Excellent energy storage performance with high breakdown strength in Nb2O5-modified (Bi0.5Na0.5)TiO3-based ceramics

Abstract

The development of lead-free dielectric capacitors with good energy storage performance and high reliability is of great practical significance for pulsed power systems. In this study, Nb2O5-modified 0.6(Bi0.5Na0.5)TiO3-0.4(Sr0.7Bi0.2)TiO3 (BNT-SBT-xNb, 0 ≤ x ≤ 0.07) ceramics were designed to enhance their energy storage performance and prepared using a hydrothermal method. The results show that Nb doping into the B site of BNT-SBT can induce lattice expansion and promote polar nanoregions, resulting in improved dielectric relaxation behavior.

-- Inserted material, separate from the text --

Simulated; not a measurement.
{"formula": "Nd2NiO4", "space_group": "Cmce", "property": "magnetic ordering temperature, exchange couplings and magnons", "method": {"name": "r²SCAN linear response, with a classical Monte Carlo", "program": "Our DFT code and UppASD 6.0.2", "known_error": "On insulators it came within a fifth of the measured ordering temperature for 10 of 16 in our first test, but within a quarter for only 3 of 11 in a second, where it gave 0.5 to 5 times the measured one."}, "notes": ["These values belong to the calculated collinear order, which may well not be the real one, and another order would have others.", "The spins are turned slightly, with all the electrons free to relax, and the energy is mapped on E = −Σ J e·e over pairs of unit vectors, so a positive J favours parallel spins.", "The response is on a k-mesh of 135 points, with 152 empty bands and a smearing of 0.05 eV.", "The response leaves out the U with which the crystal was relaxed.", "The Curie–Weiss temperature is much rougher than an ordering temperature, and can have the wrong sign where couplings compete.", "A coupling's neighbours are the number of such pairs that an atom of its first site has, on average.", "With the same couplings, quantum spins S would have mean-field and Curie–Weiss temperatures (S + 1)/S times as large as these classical ones.", "For Cr, Mn, Fe and Ni, r²SCAN's couplings are about 1.1 to 1.7 times too strong (judging by Alaei et al., arXiv:2504.15764). Classical spins order too low, which partly hides that in the temperature.", "The remaining notes are on the crystal's structure and ground state.", "Nd is calculated as trivalent, with its 4f electrons held in the core, so their moment and levels are left out. Its PAW file is pslibrary's, regenerated with an added f projector that was set by agreement with VASP.", "In our tests on oxides of divalent Mn or Ni, the gap in r²SCAN with a U was mostly too narrow, by up to 1.8 eV.", "r²SCAN+U can choose the wrong magnetic order, or give one to a crystal that really has none."], "caution": "Some of these results are doubtful; see the notes after them.", "structure": {"cell": {"a": 5.366, "b": 12.156, "c": 5.627}, "sites": [["Nd", "8f", 0, 0.1364, 0.4831], ["Ni", "4a", 0, 0, 0], ["O", "8e", 0.25, 0.4821, 0.25], ["O", "8f", 0, 0.1786, 0.0654]], "relaxed_in": "r²SCAN+U (U = 2.4 eV on Ni)", "starting_structure": "a measured one from the Crystallography Open Database"}, "values": {"neel_temperature_without_4f_moments_K": 235, "mean_field_temperature_without_4f_moments_K": 535, "curie_weiss_temperature_without_4f_moments_K": -491, "model_keeps_the_order": true, "magnon_bandwidth_meV": null, "mean_spins_with_what_they_induce_μB": {"Ni": 1.82}, "chief_couplings": [{"pair": "Ni–Ni", "distance_Å": 3.89, "neighbours": 4, "spins": "opposed", "J_meV": -33.1}, {"pair": "Ni–Ni", "distance_Å": 5.63, "neighbours": 2, "spins": "parallel", "J_meV": 0.37}, {"pair": "Ni–Ni", "distance_Å": 6.7, "neighbours": 4, "spins": "opposed", "J_meV": 0.06}, {"pair": "Ni–Ni", "distance_Å": 7.78, "neighbours": 4, "spins": "parallel", "J_meV": 1.3}]}, "measured": ["The measured magnetic order of its Ni atoms is antiferromagnetic, by neutron diffraction, on a polycrystal (Rodríguez-Carvajal et al., Europhysics Letters (EPL), 1990).", "The measured Néel temperature of its Ni atoms is about 320 K, by neutron diffraction, on a polycrystal (Rodríguez-Carvajal et al., Europhysics Letters (EPL), 1990).", "A real order can be non-collinear, or repeat over a longer distance than any of the few arrangements that are calculated."], "ground_state": {"method": "r²SCAN+U", "program": "our DFT code", "energy_above_hull_meV_per_atom": 28, "magnetic_order_without_4f_moments": "antiferromagnetic"}, "notes_on_the_results": {"notes": ["In this calculation it is an insulator. The 4f spins of Nd are left out, since those electrons are held in the core. So these results are for the other spins alone. In the real crystal the 4f spins couple to those, which can change the order, its temperature and its magnons, most where the other spins' own couplings are weak.", "All of one atom's couplings add up to: Ni +138 meV. In such a sum each counts as positive where it favours this order. The model fades them out between 7 and 14 Å, and each sum is of the faded ones, though the chief couplings are given whole. In the model, parallel spins lie 132 meV per spin above this order, with the structure held.", "Cooled in UppASD, the model ends in a spiral or canted state, 0.14 meV per spin below this order. That gain is only 0.2% of the cooled state's energy. In that state the Ni–Ni pairs at 6.64 Å that are parallel in this order have a mean cosine of −0.82, and the Ni–Ni pairs at 6.70 Å that are opposed in this order have a mean cosine of +0.82. It differs only in how its layers are stacked, so it counts as the same.", "In one direction its order has next to no stiffness, since its layers or chains are hardly coupled or since couplings cancel, and a lone layer or chain of such spins never quite orders. So the Monte Carlo's figure is only an estimate: the temperature at which the order spreads across the finite sample that was simulated, or across one of its layers. Whether and where the real crystal orders would depend on its anisotropy and on quantum fluctuations, which are left out.", "Since this order isn't stable in the model, it has no magnons."]}, "run_times": {"this_property": ["Our DFT code, r²SCAN single point (14 atoms, 96 k-points, spin-polarised, light settings): 14 s on 4 vCPUs (AMD EPYC).", "Our DFT code, r²SCAN single point with exchange couplings (14 atoms, 135 k-points, spin-polarised): 2.4 min on 16 vCPUs (AMD EPYC).", "UppASD, classical Heisenberg Monte Carlo temperature scan with the model's ground state (2 spins and 122 couplings per cell, supercells of some thousands of spins): 57 s on 16 vCPUs (AMD EPYC).", "Together these used 54 vCPU-minutes."]}}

Moreover, the introduction of Nb can lead to the refinement of grain size, the increase in resistivity, the reduction of oxygen vacancies, and the broadening of band gap, thereby significantly enhancing the electrical breakdown strength (Eb). Accordingly, the BNT-SBT-0.05Nb system presents excellent energy storage performance with high Wrec ∼6.26 J/cm3 and η ∼87.9 % under an large Eb of 518 kV/cm in accompany with the wide temperature stability (Wrec and η vary within ±6.8 % and ±3.2 % at 40–100 °C). The significant improvement of Eb and energy storage performance demonstrates that the BNT-SBT-0.05Nb system is a potential candidate for applications in high-energy storage capacitors.